Diplomatic efforts under way to counter New Delhi’s moves to tarnish Islamabad’s image

The Pakistani delegation is led by Finance Secretary Arif Ahmed Khan and comprises the director general of the Financial Monitoring Unit (FMU), a director of the foreign affairs ministry and a legal expert. The delegation would separately engage with members of the FATF and ICRG for diplomatic efforts to counter Indian moves to tarnish Pakistan’s image by propagating allegations of its involvement in the recent killing of its paramilitary personnel in India-held Kashmir.

Officials said Pakistan had responded to five questions provided to it in the Sydney meeting of the FATF last month on the insistence of India. Pakistan has reported that its institutions raised about 8,500 suspicious transaction reports (STRs) until September 2018 period of that year, which showed a 75 per cent increase in such reports over the comparable period a year before. This was only possible with identification of information based on best international practices and effective utilisation of latest technology.

Pakistan has also responded to targeted financial sanctions and asset freezing of identified organisations and measures to block flow of funds to banned/proscribed organisations like Jaish-e-Mohammad, Lashkar-e-Taiba, Falah-i-Insaniyat Foundation, etc, under the UN resolutions.

Responding to another question related to the leading persons of proscribed organisations, Pakistan said that it had prepared a list of such suspected people as required under the UN resolutions and cases had been registered against them under the Anti-Terrorism Act.

Also, Pakistan has reported in response to another question that airports and border management facilities had been developed to block currency smuggling and money laundering as required under the international standards. Moreover, lists have also been prepared regarding financial service providers and an updated list of banned organisations has been shared with the relevant authorities.

Sources said Pakistan had submitted bankable reports on all the five points which were raised during the FATF meeting in January and shared them with the APG, but declined to share some specific information demanded by India relating to the alleged presence of proscribed organisations and their specific activities.

An official said Pakistan had made satisfactory progress on all the 27 actions required under the FATF and had fully complied with the five specific questions it was asked in writing after the Jan 8-10 meetings in Paris. He said Pakistan would have to fully comply with the remaining 22 actions progressively until September to meet all the 27 points.

The official said the FATF had showed confidence over Pakistan’s performance regarding the measures taken and actions planned even during the January meetings, but it was India that kept on raising questions on the basis of which a questionnaire was later transmitted to Islamabad.

A broader examination of the full compliance with international commitments will take place at another meeting in May — possibly in Sri Lanka or Sydney.

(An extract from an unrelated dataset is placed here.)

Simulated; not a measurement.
{"formula": "C6H6N10O10", "space_group": "P2_1/c", "property": "effective masses", "method": {"name": "r²SCAN+rVV10 without spin–orbit coupling or phonons, as the bare bands' conductivity masses, averaged over each edge's carriers at 300 K", "program": "The DFT code and BoltzTraP2 26.3.1"}, "notes": ["A carrier's mass is the harmonic mean over directions.", "The distance to the next band is the least at one k-point, among the states within 0.1 eV of the edge.", "A density-of-states mass gives the effective density of states at 300 K, and can lie under the conductivity mass where a band isn't parabolic.", "Values are capped at 50 mₑ. A heavier mass is only rough, and the interpolation's noise can make it far too light.", "Coordinates of k are in the reciprocal axes of the conventional cell."], "caution": "Some of these results are doubtful; see the notes after them.", "values": {"electron_mass_mₑ": 7.5, "electron_masses_by_direction_mₑ": {"along b": 2.5, "normal to the bc plane": "over 50", "along c": "over 50"}, "electron_density_of_states_mass_mₑ": 12, "effective_density_of_conduction_states_at_300_K_per_cm3": 1e+21, "conduction_bottom_at": "zone-boundary point k = (0.5, 0.5, −0.5)", "distance_to_the_next_conduction_band_eV": 0.0, "hole_mass_mₑ": 13, "hole_masses_by_direction_mₑ": {"at 10° from a": 7.8, "at 10° from the normal to the ab plane": 14, "along b": 40}, "hole_density_of_states_mass_mₑ": 12, "effective_density_of_valence_states_at_300_K_per_cm3": 1e+21, "valence_top_at": "zone-boundary point k = (0.5, 0, 0)", "distance_to_the_next_valence_band_eV": 0.0}, "structure": {"cell": {"a": 9.129, "b": 5.714, "c": 13.012, "beta": 98.43}, "sites": [["C", "4e", 0.1217, 0.2056, 0.0587], ["C", "4e", 0.1434, 0.0987, 0.6233], ["C", "4e", 0.294, 0.0473, 0.6283], ["H", "4e", 0.2852, 0.0077, 0.9883], ["H", "4e", 0.2733, 0.7049, 0.8872], ["H", "4e", 0.4404, 0.7367, 0.9331], ["O", "4e", 0.0732, 0.5546, 0.2694], ["O", "4e", 0.0907, 0.0287, 0.3689], ["O", "4e", 0.2985, 0.6867, 0.7007], ["O", "4e", 0.3392, 0.7246, 0.4435], ["O", "4e", 0.5072, 0.662, 0.171], ["N", "4e", 0.0084, 0.5901, 0.4729], ["N", "4e", 0.0347, -0.0036, 0.6783], ["N", "4e", 0.2559, 0.1535, 0.032], ["N", "4e", 0.3596, 0.198, 0.5721], ["N", "4e", 0.3736, 0.6562, 0.1706]], "relaxed_in": "r²SCAN+rVV10", "starting_structure": "a measured one from the Crystallography Open Database"}, "ground_state": {"method": "r²SCAN+rVV10", "program": "dft", "energy_above_hull_meV_per_atom": 642, "magnetic_order": "none"}, "notes_on_the_results": {"notes": ["Electrons, whose edge lies at the zone-boundary point k = (0.5, 0.5, −0.5): 2.53 mₑ along b, 240 normal to the bc plane and 920 along c, with a harmonic mean of 7.49. Their density-of-states mass, with all bands and valleys, is 11.9 mₑ. Two bands meet at the edge, to within 5 meV.", "HSE06 puts the conduction bottom at zone-boundary point k = (0, 0.5, 0), so the electrons' masses may differ from these.", "HSE06 puts the valence top at zone-boundary point k = (0, 0.5, 0), so the holes' masses may differ from these.", "The remaining notes are on the crystal's structure and ground state.", "Its volume ends 8% smaller than in the measured structure from which it began. The calculation leaves out thermal and zero-point expansion.", "In our tests on crystals of molecules, so narrow a gap in r²SCAN+rVV10 was typically 25 to 40% narrower than HSE06's, which may itself be too narrow."], "on_the_method": {"known_error": "We have no test on crystals of molecules or on bands as narrow as its electrons' and holes', whose masses depend strongly on the functional, and whose real carriers often hop as small polarons."}}, "run_times": {"this_property": ["r²SCAN+rVV10 single point with band energies, 6 runs (64 atoms, 18 k-points): from 11 s (bands at 17 k-points) to 3.5 min (bands at 192 k-points) on 16 vCPUs, summing to 8.1 min.", "BoltzTraP2, band interpolation and Boltzmann transport (64 atoms, 6 bands, 197 irreducible k-points): 3 s on 4 vCPUs (AMD EPYC).", "Together these used 2.2 vCPU-hours."]}}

During the May and September meetings later this year, regulators and law enforcement agencies will be expected to demonstrate results in the form of investigations, prosecutions, convictions, supervisory actions, sanctions with resulting impacts on compliance by financial institutions, implementing cross-border currency and border controls and enforcement of the regulatory regime at borders.

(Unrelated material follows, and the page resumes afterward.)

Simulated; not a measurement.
{"formula": "RbBiCuCl6", "space_group": "C2", "property": "relaxed structure and formation energy", "method": {"name": "r²SCAN+U+rVV10 (U = 3 eV on Cu)", "program": "dft", "known_error": "On oxides, oxysalts and halides of mono- and divalent Cu in our tests, each left out of the fit of its elements' energies, it missed measured formation enthalpies by 0.02 eV per atom on average. Its competing phases and elements may have used any of our builds. Put on one zero, their energies agreed within 0.13 meV per atom in nine of ten, but about one magnetic run in fifty ended in another state."}, "notes": ["A learned potential took the relaxation's first steps, and DFT finished it. No distortion of lower symmetry was looked for, except any that an order of spins or orbitals brings, so the crystal may be unstable against one.", "The values with spin–orbit coupling rest on a further run, with no atom moved and the spins started along c. All the others leave it out. In our tests on four compounds of Pb, formation energies lay 0.12 eV per atom below measured enthalpies on average without the coupling, and 0.03 below with it.", "The hull is built from a list of measured and predicted phases of these elements, in the same method. Most of those were relaxed by a learned potential and then loosely by DFT, which in a few left the potential's cell as it was.", "The energies of the metals with a U, and of O₂, F₂ and Cl₂, each have a shift that is fitted to measured formation enthalpies.", "A label such as Cl1 counts that element's sites, in the structure's order.", "The formation energy is relative to bcc Rb, rhombohedral Bi, Cu's fitted energy and Cl₂'s fitted energy.", "Our list of phases has no other structure of this formula, so none was compared.", "In our tests on five chlorides and bromides, the gap in r²SCAN with a U was up to 1.5 eV too narrow.", "r²SCAN+U+rVV10 can choose the wrong magnetic order, or give one to a crystal that really has none.", "Where Cu is beyond divalent, the gap and the moments can be false: r²SCAN with a U gave both to LaCuO₃, whose films are paramagnetic metals (Wang et al., arXiv:2504.07369, 2025)."], "caution": "Some of these results are doubtful; see the notes after them.", "values": {"formation_energy_eV_per_atom": -1.245, "energy_above_hull_meV_per_atom": 53, "band_gap_eV": 1.3, "gap_is_direct": false, "least_direct_gap_eV": 1.38, "density_g_per_cm3": 3.44, "volume_Å3_per_atom": 30.59, "magnetic_order": "ferromagnetic", "kind_of_order_is_decided_in_this_method": false, "net_moment_μB_per_formula_unit": 1.0, "formation_energy_with_spin_orbit_eV_per_atom": -1.196, "band_gap_with_spin_orbit_eV": 1.27, "dimensions_of_bonding": 3, "is_polar": true, "nearest_neighbours_Å": {"Cu–Cl": 2.29, "Bi–Cl": 2.62, "Rb–Cl": 3.22}, "neighbours": {"Rb": "6 Cl (2 at 3.22, 2 at 3.23 and 2 at 3.27 Å) [RbCl₆ octahedron, angles 81 to 108°]", "Bi": "6 Cl (2 at 2.62, 2 at 2.74 and 2 at 2.80 Å) [BiCl₆ octahedron, angles 72 to 107°]", "Cu": "6 Cl (2 at 2.29, 2 at 2.32 and 2 at 2.87 Å) [CuCl₆ octahedron, uneven bonds, angles 85 to 99°]", "Cl1": "1 Cu at 2.29 Å, 1 Bi at 2.80 Å (Cu–Cl–Bi 98°) and 1 Rb at 3.22 Å", "Cl2": "1 Cu at 2.32 Å, 1 Bi at 2.74 Å (Cu–Cl–Bi 101°) and 1 Rb at 3.23 Å", "Cl3": "1 Bi at 2.62 Å, 1 Cu at 2.87 Å (Bi–Cl–Cu 90°) and 1 Rb at 3.27 Å"}, "shortest_distances_of_other_pairs_Å": {"Bi–Cu": 3.87}, "lowest_mixture_of_other_formulas": [{"formula": "RbBi2Cl7", "space_group": "P-1", "share_of_atoms": 0.37, "formation_energy_eV_per_atom": -1.407, "structure_is_by_analogy": true}, {"formula": "CuCl2", "space_group": "C2/m", "share_of_atoms": 0.333, "formation_energy_eV_per_atom": -0.754, "structure_is_from": "the Materials Project"}, {"formula": "Rb2BiCl5", "space_group": "Pnma", "share_of_atoms": 0.296, "formation_energy_eV_per_atom": -1.773, "structure_is_from": "Alexandria"}], "energy_above_that_mixture_meV_per_atom": 53}, "structure": {"cell": {"a": 6.992, "b": 11.233, "c": 7.036, "beta": 94.94}, "sites": [["Rb", "2a", 0, 0, 0], ["Bi", "2b", 0, 0.6572, 0.5], ["Cu", "2b", 0, 0.3125, 0.5], ["Cl", "4c", 0.1268, 0.4551, 0.7075], ["Cl", "4c", 0.1688, 0.1685, 0.6816], ["Cl", "4c", 0.1937, 0.7962, 0.7464]], "relaxed_in": "r²SCAN+U+rVV10 (U = 3 eV on Cu)", "before_relaxation": {"source": "a calculated one from the Alexandria database", "space_group": "C2", "cell": {"a": 7.261, "b": 11.402, "c": 7.264, "beta": 96.25}, "sites": [["Rb", "2a", 0, 0, 0], ["Bi", "2b", 0, 0.6548, 0.5], ["Cu", "2b", 0, 0.3098, 0.5], ["Cl", "4c", 0.116, 0.4506, 0.7072], ["Cl", "4c", 0.1742, 0.1676, 0.6687], ["Cl", "4c", 0.1793, 0.7909, 0.749]]}}, "notes_on_the_results": {"notes": ["Another state ties with parallel spins, which are shown by convention.", "The lowest orders that were compared lie within 1 meV per magnetic atom of each other, so in this method the crystal would order only below about 10 K, if at all, unless other pairs of spins couple more strongly.", "Through its 6 Cl, Bi shares edges with 3 Cu. Through its 6 Cl, Cu shares edges with 3 Bi. That count leaves out Rb.", "The magnetic order is undecided, since the lowest states are too close to rank with confidence.", "The gap depends on the order: in r²SCAN+U+rVV10 and on the same k-points, another state, with opposed spins and no net moment, has a gap that is 0.10 eV wider.", "Occupations of the d shells' natural orbitals, out of 1 for each spin, with U = 3 eV on Cu: Cu, majority 1.00 × 3, 0.99 × 2 and minority 1.00 × 3, 0.99, 0.43.", "The electrons with a U may settle in several states, and this is the lowest that a search found in this cell.", "The band gap is indirect, from the zone-boundary point k = (0, 1, 0) to the zone-boundary point k = (0, 1, 0.5). Both edges of the gap belong to the minority spin. The least direct gap within one spin lies at the zone-boundary point k = (0, 1, 0). Here k is in the reciprocal axes of the conventional cell."]}, "run_times": {"relaxation_and_ground_state": ["The learned potential PET-MAD, first guess at the structure, which DFT may not use (9 atoms): 7 s on 4 vCPUs (AMD EPYC).", "r²SCAN+U+rVV10 single point, 11 runs: from 15 s (9 atoms, 32 k-points, light settings) to 55 s (18 atoms, 16 k-points, spin-polarised, light settings) on 4 vCPUs (Intel Xeon), summing to 5.8 min.", "r²SCAN+U+rVV10 single point, 6 runs (spin-polarised): from 15 s (18 atoms, 24 k-points, light settings) to 29 s (9 atoms, 144 k-points) on 16 vCPUs (Intel Xeon), summing to 2.1 min.", "r²SCAN+U+rVV10 search for the lowest filling of the orbitals, 2 runs (9 atoms, spin-polarised, light settings): 21 s (8 k-points) and 30 s (12 k-points) on 4 vCPUs (Intel Xeon).", "r²SCAN+U+rVV10 relaxation (9 atoms, 32 k-points, spin-polarised, 8 steps): 24 s on 16 vCPUs (Intel Xeon).", "r²SCAN+U+rVV10 single point with band energies, 2 runs (9 atoms, 160 k-points, spin-polarised): 22 s (bands at 19 k-points) and 30 s (bands at 83 k-points) on 16 vCPUs (Intel Xeon).", "r²SCAN+U+rVV10 single point with band energies (9 atoms, 3×3×3 k-mesh, bands at 15 k-points, spin-polarised): 39 s on 4 vCPUs (Intel Xeon).", "r²SCAN+U+rVV10+SOC single point with band energies (9 atoms, 3×3×3 k-mesh, bands at 15 k-points): 23 s on 16 vCPUs (Intel Xeon).", "Together these used 90 vCPU-minutes."]}}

The National Counter Terrorism Authority will be expected to enhance coordination with law enforcement agencies and counter-terrorism departments, coupled with effective implementation on the UN Security Council sanctions.

In June last year, Pakistan made a high-level political commitment to working with the FATF and APG to strengthen its AML/CFT regime and to address its strategic counter-terrorism financing-related deficiencies by implementing an action plan to accomplish these objectives. The successful implementation of the action plan and its physical verification by the APG will lead the FATF to clear Pakistan out of its grey list or else move into the black list by September 2019.